PROBLEM TO SOLVE ▸ What is needed is every line of the data that includes the word "moment". Please copy each one.

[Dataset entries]
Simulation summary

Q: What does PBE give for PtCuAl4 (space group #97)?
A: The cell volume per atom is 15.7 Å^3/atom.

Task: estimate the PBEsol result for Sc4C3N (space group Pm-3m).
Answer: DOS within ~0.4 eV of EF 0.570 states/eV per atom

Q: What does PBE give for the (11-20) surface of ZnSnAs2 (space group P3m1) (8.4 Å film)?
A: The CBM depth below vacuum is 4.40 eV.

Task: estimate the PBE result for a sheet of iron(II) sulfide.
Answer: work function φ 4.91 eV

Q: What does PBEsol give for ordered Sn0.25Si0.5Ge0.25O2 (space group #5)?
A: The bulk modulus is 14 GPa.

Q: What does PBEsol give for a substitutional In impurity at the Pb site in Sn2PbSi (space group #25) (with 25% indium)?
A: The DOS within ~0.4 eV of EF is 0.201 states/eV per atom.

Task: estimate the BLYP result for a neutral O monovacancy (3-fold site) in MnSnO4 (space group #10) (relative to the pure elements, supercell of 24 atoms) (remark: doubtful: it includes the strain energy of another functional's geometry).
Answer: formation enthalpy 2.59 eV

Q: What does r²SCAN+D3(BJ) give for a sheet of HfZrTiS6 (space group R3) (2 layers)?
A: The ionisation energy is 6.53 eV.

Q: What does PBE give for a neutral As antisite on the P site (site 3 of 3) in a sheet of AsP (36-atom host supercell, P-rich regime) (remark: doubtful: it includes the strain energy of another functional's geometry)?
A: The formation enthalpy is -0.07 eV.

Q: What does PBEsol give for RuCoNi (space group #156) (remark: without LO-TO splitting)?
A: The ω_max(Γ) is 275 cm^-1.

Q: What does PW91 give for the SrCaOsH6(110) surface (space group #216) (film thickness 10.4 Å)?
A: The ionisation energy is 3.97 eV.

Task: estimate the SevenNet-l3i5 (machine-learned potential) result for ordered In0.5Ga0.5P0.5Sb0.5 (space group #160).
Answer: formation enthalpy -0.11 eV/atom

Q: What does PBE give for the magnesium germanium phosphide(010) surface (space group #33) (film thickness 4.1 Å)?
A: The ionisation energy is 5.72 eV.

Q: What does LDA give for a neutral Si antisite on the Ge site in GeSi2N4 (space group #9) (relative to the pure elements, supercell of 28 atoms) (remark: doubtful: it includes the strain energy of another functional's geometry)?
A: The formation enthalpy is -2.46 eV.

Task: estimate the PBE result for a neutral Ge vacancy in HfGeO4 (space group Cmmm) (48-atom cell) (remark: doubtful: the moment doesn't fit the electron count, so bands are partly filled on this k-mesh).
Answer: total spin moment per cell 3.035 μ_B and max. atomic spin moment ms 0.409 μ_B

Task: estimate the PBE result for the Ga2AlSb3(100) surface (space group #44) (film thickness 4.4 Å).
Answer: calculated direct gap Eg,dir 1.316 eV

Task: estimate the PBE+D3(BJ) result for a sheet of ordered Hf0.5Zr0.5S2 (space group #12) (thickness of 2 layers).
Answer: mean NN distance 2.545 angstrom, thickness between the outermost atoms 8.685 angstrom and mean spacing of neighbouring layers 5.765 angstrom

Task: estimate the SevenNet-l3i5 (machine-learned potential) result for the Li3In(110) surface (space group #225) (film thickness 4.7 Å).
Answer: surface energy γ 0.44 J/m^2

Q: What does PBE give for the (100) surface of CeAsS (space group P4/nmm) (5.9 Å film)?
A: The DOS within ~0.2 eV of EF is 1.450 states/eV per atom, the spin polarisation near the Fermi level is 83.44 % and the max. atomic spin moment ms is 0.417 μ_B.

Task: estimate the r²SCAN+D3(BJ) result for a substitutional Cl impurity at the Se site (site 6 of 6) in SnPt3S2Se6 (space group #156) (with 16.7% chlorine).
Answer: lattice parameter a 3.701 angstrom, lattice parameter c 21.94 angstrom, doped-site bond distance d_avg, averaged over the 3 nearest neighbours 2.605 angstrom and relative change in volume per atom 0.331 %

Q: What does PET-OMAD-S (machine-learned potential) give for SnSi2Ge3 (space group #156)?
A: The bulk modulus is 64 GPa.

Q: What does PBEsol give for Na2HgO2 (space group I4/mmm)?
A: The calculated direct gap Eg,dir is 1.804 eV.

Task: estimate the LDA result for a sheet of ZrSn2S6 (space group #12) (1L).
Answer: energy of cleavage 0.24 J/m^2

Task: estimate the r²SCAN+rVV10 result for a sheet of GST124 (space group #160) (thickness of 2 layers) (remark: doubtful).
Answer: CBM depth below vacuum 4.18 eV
--
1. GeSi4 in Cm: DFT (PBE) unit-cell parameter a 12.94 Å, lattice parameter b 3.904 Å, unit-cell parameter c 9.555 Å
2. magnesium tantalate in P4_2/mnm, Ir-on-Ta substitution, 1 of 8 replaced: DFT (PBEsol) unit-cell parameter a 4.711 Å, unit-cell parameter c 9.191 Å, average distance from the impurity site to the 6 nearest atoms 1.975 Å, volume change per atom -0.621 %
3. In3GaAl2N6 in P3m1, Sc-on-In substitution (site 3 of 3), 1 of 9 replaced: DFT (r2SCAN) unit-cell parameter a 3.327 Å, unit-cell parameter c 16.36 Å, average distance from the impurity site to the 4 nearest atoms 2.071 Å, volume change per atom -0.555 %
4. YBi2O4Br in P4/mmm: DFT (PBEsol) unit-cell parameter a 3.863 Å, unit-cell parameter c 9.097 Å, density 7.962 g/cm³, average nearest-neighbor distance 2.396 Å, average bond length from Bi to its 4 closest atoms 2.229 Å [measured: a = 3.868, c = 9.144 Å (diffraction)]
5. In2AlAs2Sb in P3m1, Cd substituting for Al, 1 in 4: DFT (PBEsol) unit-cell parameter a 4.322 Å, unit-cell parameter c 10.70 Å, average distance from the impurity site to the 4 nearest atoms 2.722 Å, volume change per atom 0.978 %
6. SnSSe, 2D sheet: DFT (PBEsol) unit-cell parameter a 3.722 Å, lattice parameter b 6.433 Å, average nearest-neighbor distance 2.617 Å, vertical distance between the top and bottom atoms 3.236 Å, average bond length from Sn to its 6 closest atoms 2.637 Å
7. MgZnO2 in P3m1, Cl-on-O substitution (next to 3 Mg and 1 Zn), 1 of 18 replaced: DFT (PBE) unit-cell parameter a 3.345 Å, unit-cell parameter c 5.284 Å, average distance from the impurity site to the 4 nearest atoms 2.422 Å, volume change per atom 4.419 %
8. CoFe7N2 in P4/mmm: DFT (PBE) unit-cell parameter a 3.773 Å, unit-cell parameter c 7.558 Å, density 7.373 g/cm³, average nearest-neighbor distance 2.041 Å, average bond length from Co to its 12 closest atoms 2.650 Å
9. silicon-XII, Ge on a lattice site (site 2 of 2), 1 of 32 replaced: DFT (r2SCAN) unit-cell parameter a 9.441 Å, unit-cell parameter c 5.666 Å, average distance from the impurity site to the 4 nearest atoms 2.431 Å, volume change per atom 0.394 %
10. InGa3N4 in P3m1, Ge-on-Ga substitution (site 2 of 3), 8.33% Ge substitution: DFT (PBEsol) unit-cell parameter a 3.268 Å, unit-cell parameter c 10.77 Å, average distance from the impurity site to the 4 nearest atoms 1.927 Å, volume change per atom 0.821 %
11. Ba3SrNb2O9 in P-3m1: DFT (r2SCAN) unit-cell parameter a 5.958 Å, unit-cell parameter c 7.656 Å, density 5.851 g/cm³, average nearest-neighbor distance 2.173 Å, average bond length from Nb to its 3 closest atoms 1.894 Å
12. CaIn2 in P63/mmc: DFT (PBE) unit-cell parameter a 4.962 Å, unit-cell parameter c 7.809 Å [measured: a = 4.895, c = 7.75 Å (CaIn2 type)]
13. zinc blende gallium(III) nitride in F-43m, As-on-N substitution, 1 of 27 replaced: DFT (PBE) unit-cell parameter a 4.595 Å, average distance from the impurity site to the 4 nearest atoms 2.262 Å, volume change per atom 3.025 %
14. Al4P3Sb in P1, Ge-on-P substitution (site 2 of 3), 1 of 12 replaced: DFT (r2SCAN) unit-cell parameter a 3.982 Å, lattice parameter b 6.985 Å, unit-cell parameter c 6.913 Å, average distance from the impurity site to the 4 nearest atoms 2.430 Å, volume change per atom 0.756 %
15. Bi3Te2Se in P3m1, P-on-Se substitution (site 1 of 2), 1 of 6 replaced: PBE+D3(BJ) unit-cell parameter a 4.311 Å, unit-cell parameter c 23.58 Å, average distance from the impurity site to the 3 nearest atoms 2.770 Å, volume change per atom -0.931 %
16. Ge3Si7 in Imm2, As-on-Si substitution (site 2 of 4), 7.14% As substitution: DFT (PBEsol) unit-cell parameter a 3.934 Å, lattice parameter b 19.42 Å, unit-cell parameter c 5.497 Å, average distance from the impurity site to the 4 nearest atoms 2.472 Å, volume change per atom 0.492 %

RESULT ▸
Task: estimate the PBE result for a neutral Ge vacancy in HfGeO4 (space group Cmmm) (48-atom cell) (remark: doubtful: the moment doesn't fit the electron count, so bands are partly filled on this k-mesh).
Answer: total spin moment per cell 3.035 μ_B and max. atomic spin moment ms 0.409 μ_B
A: The DOS within ~0.2 eV of EF is 1.450 states/eV per atom, the spin polarisation near the Fermi level is 83.44 % and the max. atomic spin moment ms is 0.417 μ_B.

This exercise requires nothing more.